Port Washington North Board of Trustees plan to make a number of decisions on bed and breakfasts, parking spaces and government contracts before the end of the year.
The trustees agreed on Wednesday to hold these decisions for public hearing at their next meeting on Dec. 6.
Perhaps the most prominent of these was the issue of bed and breakfasts in the village. But what the bill regulated was far more complex, including the use of Airbnb and rules regarding the rental of properties.
“This isn’t simple,” Mayor Bob Weitzner said. “This is like 10 or 15 pages (added) to the village code.”
One of the major issues was with Mill Pond Acres. The property has condominiums intended for senior citizens. After some of the residents passed away, their apartments were left in a family trust and some have been rented out.
Weitzner did not want the village code to be overly complicated and did not want to require residents to ask the village for permission to rent a property.
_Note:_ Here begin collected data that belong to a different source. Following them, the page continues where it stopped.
| Crystal | Symmetry | Case | Theory | Result |
|---|---|---|---|---|
| SrV2O4 | Cmcm | - | PBEsol | density 5.529 g/cm³; mean distance to the nearest neighbour 2.033 Å; lattice constant a 3.095 Å; lattice constant b 9.755 Å; lattice constant c 10.09 Å; mean distance from the Sr site to its 6 nearest neighbours 2.476 Å |
| rhombohedral LaCuO3 | - | (0001) plane strained biaxially by +1% | optB86b-vdW | density of states within about 0.2 eV of the Fermi level 0.279 states/eV per atom |
| Ba2Cu2BiSb | P-4m2 | - | BEEF-vdW | formation energy -0.48 eV per atom |
| KAsTe3 | Immm | - | LDA | volume 33.0 Å³ per atom |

bixbyite-type In₂O₃(111) fluorinated to 10.1 F atoms/nm², surface In atom (bonded to 4 F and 3 O; 2.1 Å below the surface's top heavy atom) by r²SCAN on r²SCAN+rVV10 geometries (remark: one of several forms of this termination) => ground-state partial charge on In from Bader analysis 2.08 e, Bader charge of In with the core hole (hole charge included) 2.55 e
zinc-blende InP (space group F-43m), vacancy of P, charge -1 by DFT-r2SCAN (remark: the vacancy's electrons may be shared out unevenly) => mean Bader charge per atom for 4 In atoms lying 2.2 Å from the defect center 0.58 e, mean Bader charge per atom for 4 P atoms lying 3.8 Å from the defect center -0.82 e, mean Bader charge per atom for 8 P atoms lying 4.2 Å from the defect center -0.83 e, atoms-in-molecules (AIM) charge of one indium atom 5.0 Å from the defect's center 0.81 e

[r2SCAN+D4, harmonic] hexagonal antimony pentachloride (SbCl5) (P63/mmc): lowest optical phonon frequency ω_opt(Γ) in r2SCAN (< 0 if imaginary) = -13 cm-1, ω_max(Γ) (r2SCAN, no LO-TO splitting) = 383 cm-1, lowest wavenumber of the cell-doubling phonons calculated with r2SCAN (negative if imaginary) = -13 cm-1, r2SCAN most negative phonon frequency (0 if no imaginary modes) = -13 cm-1, phonon cutoff frequency from r2SCAN = 402 cm-1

DFT results

formula & space group & method & calculated direct–fundamental bandgap difference (TASK) [eV] \\
\hline
orthorhombic Sr$_{2}$Nb$_{2}$O$_{7}$ & #63 & TASK & 0.01 \\
triclinic LiAg$_{4}$F$_{7}$ & #1 & TASK & 0.08 \\
KPaO3 & Pm-3m & TASK & 0.18 \\
BaGa2Te2Se2 & Cccm & TASK & 0.08 \\
tetragonal LiCuIn$_{2}$S$_{4}$ & #82 & TASK & 0.00 \\
InSiS3 & I4/m & TASK & 0.19 \\
orthorhombic Hg$_{5}$O$_{4}$Cl$_{2}$ & #72 & TASK & 0.10 \\
ZnBe3Se4 & P-43m & TASK & 0.00 \\
orthorhombic Ga$_{2}$VO$_{4}$ & #74 & TASK & 0.15 \\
First-principles data

Q: What does r²SCAN give for a neutral Cu vacancy in Cu2MgSiSe4 (Pmn21) (Cu-rich)?
A: The energy of formation with atoms fixed at their unrelaxed positions is 0.39 eV.

Task: estimate the r²SCAN result for diffusion of O-site N via O vacancies in θ-Al$_2$O$_3$ (q=+1) (remark: this method missed its lab check).
Answer: diffusion barrier along [0 1 0] 2.97 eV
fluorite-type CoSi2 (space group Fm-3m), dilute Al solute / r²SCAN / enthalpy of solution of Al: -0.04 eV / aluminum solution energy E_sol at saturation: 0.30 eV / volume change per Al solute atom: 3.1 Å3 / Al–vacancy binding energy: 0.21 eV
Au4 Ca3 In7 (space group No. 12) / r²SCAN / B_0: 66 GPa
In1 S3 Si1 (space group No. 162) / HSE / calculated E_g^dir: 2.92 eV
cadmium diarsenide (space group No. 98) / r2SCAN+rVV10 / ΔH_f: -0.13 eV/atom [experiment: formation enthalpy -4.2 kcal/mol, or -0.0607 eV/atom (298 K)]
Nb16 O1 (space group No. 123), no spin / r²SCAN / D_calc: 8.41 g/cm^3 / atomisation energy per atom: 6.46 eV/atom / N(E_F): 1.134 per eV per atom
TcSi15C16 (space group I-43m) / HSE / calculated band-gap energy: 0.77 eV
Al2 Mn1 Si1 (space group No. 14) / r²SCAN / net magnetization: 0.00 Bohr magnetons per atom
Be26 Pd1 Se27 (space group No. 216) / r²SCAN / ΔH_f: -0.88 eV/atom
O5 Ra2 Y2 (space group No. 55), (010) face / r²SCAN / ionization potential: 4.08 eV
Ag1 In1 S5 Zn3 (space group No. 1), C at an interstitial site / r2SCAN, against HSE06's band edges / donor ionisation energy (E_C − E_D): 1.31 eV / acceptor level above the VBM: 1.73 eV / depth of the defect's deepest level from the nearer band edge: 1.10 eV
P5 Sc1 (space group No. 11) / HSE / calculated band-gap energy: 0.77 eV
Cu2 Ga2 S3 Te1 (space group No. 5) / r2SCAN+rVV10 / net magnetization: 0.00 Bohr magnetons per atom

First-principles data

At the optB86b-vdW level, K<sub>2</sub>TiN<sub>2</sub> (P-3m1) ((0001) in-plane biaxial strain of -1.2%) shows a density of states within about 0.2 eV of the Fermi level of 0.444 states/eV per atom. According to DFT (PBEsol), CoNiCu (P3m1) (at 4 GPa) has a density of states within about 0.2 eV of the Fermi level of 1.035 states/eV per atom, a mean Fermi velocity of 3.051 10⁵ m/s, a spin polarisation near the Fermi level of -66.55 %, a largest spin moment on one atom of 1.545 μB, a magnetocrystalline anisotropy (positive for an easy axis) of 0.034 meV/atom and a magnetocrystalline anisotropy per volume (positive for an easy axis) of 0.516 MJ/m³. At the DFT (PBEsol) level, CrIr2Sn (Fm-3m) shows a density of states within about 0.2 eV of the Fermi level of 0.712 states/eV per atom, a mean Fermi velocity of 2.289 10⁵ m/s, a spin polarisation near the Fermi level of 78.02 % and a largest spin moment on one atom of 2.974 μB. According to AM05, Fe3CoN4 (P-43m) (+0.5% biaxial strain in the (001) plane) has a density of states within about 0.2 eV of the Fermi level of 0.554 states/eV per atom. According to LDA (VWN), ReMoP<sub>2</sub> (P6<sub>3</sub>/mmc) has a density of states within about 0.2 eV of the Fermi level of 0.396 states/eV per atom. According to rMS-RPBEl, VNbFe<sub>4</sub> (F-43m) (using the VReFe<sub>4</sub> cell parameters) (remark: doubtful) has a density of states within about 0.2 eV of the Fermi level of 1.043 states/eV per atom, a spin polarisation near the Fermi level of -11.87 % and a largest spin moment on one atom of 1.604 μB. At the HSE06 hybrid DFT level, Sr2TiOsO6 (Fm-3m) shows a density of states within about 0.2 eV of the Fermi level of 0.445 states/eV per atom, an elastic constant C11 of 176.1 GPa, an elastic constant C12 of 218.3 GPa and an elastic constant C44 of 44.76 GPa. At the DFT (PBEsol) level, Y5CoAu4 (P4/mmm) shows a density of states within about 0.2 eV of the Fermi level of 0.704 states/eV per atom, a spin polarisation near the Fermi level of 1.17 % and a largest spin moment on one atom of 0.924 μB. At the r²SCAN+rVV10 level, ordered In<sub>0.5</sub>Al<sub>0.5</sub>S (C2/m) shows a density of states within about 0.2 eV of the Fermi level of 0.036 states/eV per atom and an energy relative to the I4/mcm structure of 61.28 meV/atom. According to DFT (PBEsol), Fe<sub>4</sub>CoPd<sub>2</sub>Ni (I4/mmm) (under biaxial strain of +2.4% in the (001) plane, other dimensions fixed) has a density of states within about 0.2 eV of the Fermi level of 0.828 states/eV per atom, a spin polarisation near the Fermi level of -63.95 %, a largest spin moment on one atom of 2.787 μB, a magnetocrystalline anisotropy (positive for an easy axis) of 0.000 meV/atom, a magnetocrystalline anisotropy per volume (positive for an easy axis) of 0.000 MJ/m³ and an orbital moment of the most magnetic element of 0.062 μB. According to optB88-vdW, Ta4VMn5 (P4/mmm) has a density of states within about 0.2 eV of the Fermi level of 0.297 states/eV per atom. At the r2SCAN meta-GGA level, LaAu4In3 (P4/mmm) shows a density of states within about 0.2 eV of the Fermi level of 0.465 states/eV per atom. At the r2SCAN meta-GGA level, Co7Ga (I4/mmm) shows a density of states within about 0.2 eV of the Fermi level of 0.570 states/eV per atom, a spin polarisation near the Fermi level of -53.63 % and a largest spin moment on one atom of 1.929 μB. At the WC level, Ti<sub>5</sub>ZnTl<sub>2</sub> (I4/mmm) shows a density of states within about 0.2 eV of the Fermi level of 1.102 states/eV per atom. At the r2SCAN meta-GGA level, ordered SbGaS<sub>0.5</sub>Te<sub>2.5</sub> (Cm) shows a density of states within about 0.2 eV of the Fermi level of 0.122 states/eV per atom. At the HSE12s level, Sc3Au2Hg (P4/mmm) shows a density of states within about 0.2 eV of the Fermi level of 0.459 states/eV per atom.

Some trustees wondered if Mill Pond Acres should deal with the rental situation instead of the village. But village attorney Stuart Besen said there had to be some kind of guidance in the code.
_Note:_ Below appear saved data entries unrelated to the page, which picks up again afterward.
Computed values

crystal, symmetry, system, method, result
hafnium titanate, "I4̄m2, No. 119", "Nb at the Ti position (Nb_Ti), biaxial ε∥ = -1.6% on (001), doping level 1/5", PBEsol, ΔE_sub 1.36 eV
Al₂GaInSb₄, "P222, No. 16", "Cd at the In position (Cd_In), Cd doping level: 25%", PBEsol, a 3.147 Å; b-axis length 7.747 Å; unit-cell edge length c 7.807 Å; mean dopant–neighbour distance over the 6 closest atoms 3.002 Å; ΔV/V (per-atom volumes) -0.417 %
{"formula": "trigonal La2GdPb9", "sg": "P-3m1", "xc": "HISS", "calculated band-gap energy [eV]": 0.00}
Computed values

Compound	Space group	Case	Theory	Remark	Result	experiment
ZnSiO3	C2/m	-	MACE-MPA-0 (machine-learned potential)	-	formation energy -2.2 eV per atom	ZnSiO3 (phase not stated): formation enthalpy = -1232 kJ/mol (298 K)
ordered GeSe₀.₅Te₀.₅	R-3m, rhombohedral	-	DFT (PBE)	-	calculated band gap 0.3 eV	-
Co1 Ir2 Si6	P-3m1, trigonal	+2% uniaxial strain parallel to [1-100]	PBE+SOC	-	calculated band gap 0.0 eV	-
MoB	I41/amd	+2% uniaxial strain along [110]	DFT (PBEsol)	-	lattice constant a 3.131 Å; lattice constant c 16.80 Å; density 8.609 g/cm³; mean distance to the nearest neighbour 2.085 Å; shortest distance from Mo to its first shell of neighbours 2.296 Å; longest distance from Mo to its first shell of neighbours 2.478 Å	unstrained MoB (MoB type, I41/amd): a = 3.11 Å; unstrained MoB (α, I41/amd): density = 8.8 g/cm³
ordered MoS₁.₅Te₀.₅	P-6m2, hexagonal	P3m1 ordering, 15% unlike pairs	DFT (LDA)	doubtful: it includes the strain energy of another functional's geometry	energy relative to the P3m1 order with 20% unlike pairs 7.505 meV/atom	-
YAlO3	R32	-	DFT (PBEsol)	doubtful	hole mass (harmonic mean over directions) 1.672 m_e	-
ordered Sn₀.₂₅Si₀.₇₅O₂	C2, monoclinic	-0.5% uniaxial strain parallel to [001]	rigid-ion Morse (force field)	-	volume 15 Å³ per atom	-
Al2 Cu1	P-3m1, trigonal	-	EAM (force field)	doubtful: it relaxed to a cell whose proportions differ from the given one's by over 8%; without LO-TO splitting	highest zone-center phonon 277 cm⁻¹	-
O6 Pb2 Sn1 Zr1	I4mm, tetragonal	-	HSE03	-	calculated band gap 3.5 eV	-
zinc metastannate	C2/m, monoclinic	+1.2% uniaxial strain parallel to [010]	DFT (PBEsol)	-	longest distance from O to its first shell of neighbours 2.209 Å; mean transverse strain -0.384 %	-
Ge1 Si1 Ta1 Ti1	Pmmm, orthorhombic	(001) in-plane biaxial strain of -1%	rev-vdW-DF2	-	volume 16 Å³ per atom	-
MnRhHg2	Fm-3m	at 3 GPa	DFT (PBE)	-	density 13.53 g/cm³; mean distance to the nearest neighbour 2.814 Å; mean distance from the Hg site to its 8 nearest neighbours 2.814 Å	-
ordered Ga₀.₅Al₀.₅P₀.₅Sb₀.₅	Pmm2, orthorhombic	-	TPSS	doubtful: it includes the strain energy of another functional's geometry	formation energy -0.3 eV per atom	-
hexagonal vanadium disilicide	-	-	DFT (r2SCAN)	-	volume 13 Å³ per atom	volume = 12.82 Å³/atom (diffraction)
As2 B3 Ga2 N3	Cm, monoclinic	-	GLLB-SC	-	calculated band gap 1.0 eV	-
K2CdSiSe4	I-4	+0.5% uniaxial strain along [110]	DFT (PBE)	without LO-TO splitting	highest zone-center phonon 393 cm⁻¹	-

“Right now the village has zero on the books,” he said. “There is no regulation, no code items, nothing.”
The trustees agreed to look over the code and would open the topic for public hearing at the December meeting.
They did agree to replace a water meter at Bay Walk Park, at a cost of about $327.
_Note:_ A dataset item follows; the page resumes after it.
PBEsol gives Cd4Te3Se (space group Pm-3m) (remark: doubtful: the cell and its end members may not have kept one structure) a formation energy referenced to the Fm-3m phases of CdTe and CdSe of 24.25 meV per atom. PBEsol+D3 gives Cd2TeSe (space group P4/mmm) (remark: doubtful: it includes the strain energy of another functional's geometry) a formation energy referenced to the Fm-3m phases of CdTe and CdSe of 33.82 meV per atom.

DFT results

At the r²SCAN with a full core hole level, an O atom (neighbours Zn at 2.00 Å (which has 4 O), Zn at 2.04 Å (4 O), In at 2.11 Å (5 O), In at 2.29 Å (5 O)) in a-InZnO (In:Zn = 1:1) (defect-free, quenched sample 4, 1 eV broadening, energy scale calibrated to ZnO's measured peak) (remark: such values missed their lab check; a learned potential made the glass) shows an O K-edge XANES onset energy at σ = 0.25 Mb of 531.59 eV, a centre of gravity of the oxygen K-edge X-ray absorption spectrum over 528–548 eV of 538.38 eV, an O K-edge XANES peak energy (peak 1 of 3) of 533.4 eV, an absorption peak position E<sub>peak</sub> at the O K edge (peak 2 of 3) of 538.3 eV and an O K-edge absorption peak energy (3rd of 3 peaks) of 540.4 eV.
At the a collision-limit estimate on PBE0-D3(BJ) level, the gas-phase reaction SnCpCl3 → SnCpCl2 + Cl (remark: not checked against measurements) shows a common logarithm of an upper bound on the high-pressure-limit rate constant in s⁻¹ at 200 °C of -20.2, a common logarithm of an upper bound on the high-pressure-limit rate constant in s⁻¹ at 300 °C of -13.6 and a common logarithm of an upper bound on the high-pressure-limit rate constant in s⁻¹ at 400 °C of -9.0.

Another measure considered by the trustees was whether to officially oppose the elimination of the state and local tax deduction as part of Congress’ federal tax reform. Other North Shore villages like Rosyln and Great Neck Plaza have officially opposed it, as did Rep. Tom Suozzi (D-Glen Cove) on Thursday.
“It’s going to hurt New York, it’s going to hurt Long Island, it’s going to hurt Nassau County and it’s going to hurt Port Washington North,” Weitzner said. The board passed the measure and Weitzner said he would send a letter to Suozzi announcing Port Washington North’s opposition.
They also decided to hold public hearings for a handicap parking space on Smull Place and the Fire Department’s contract at the December meeting.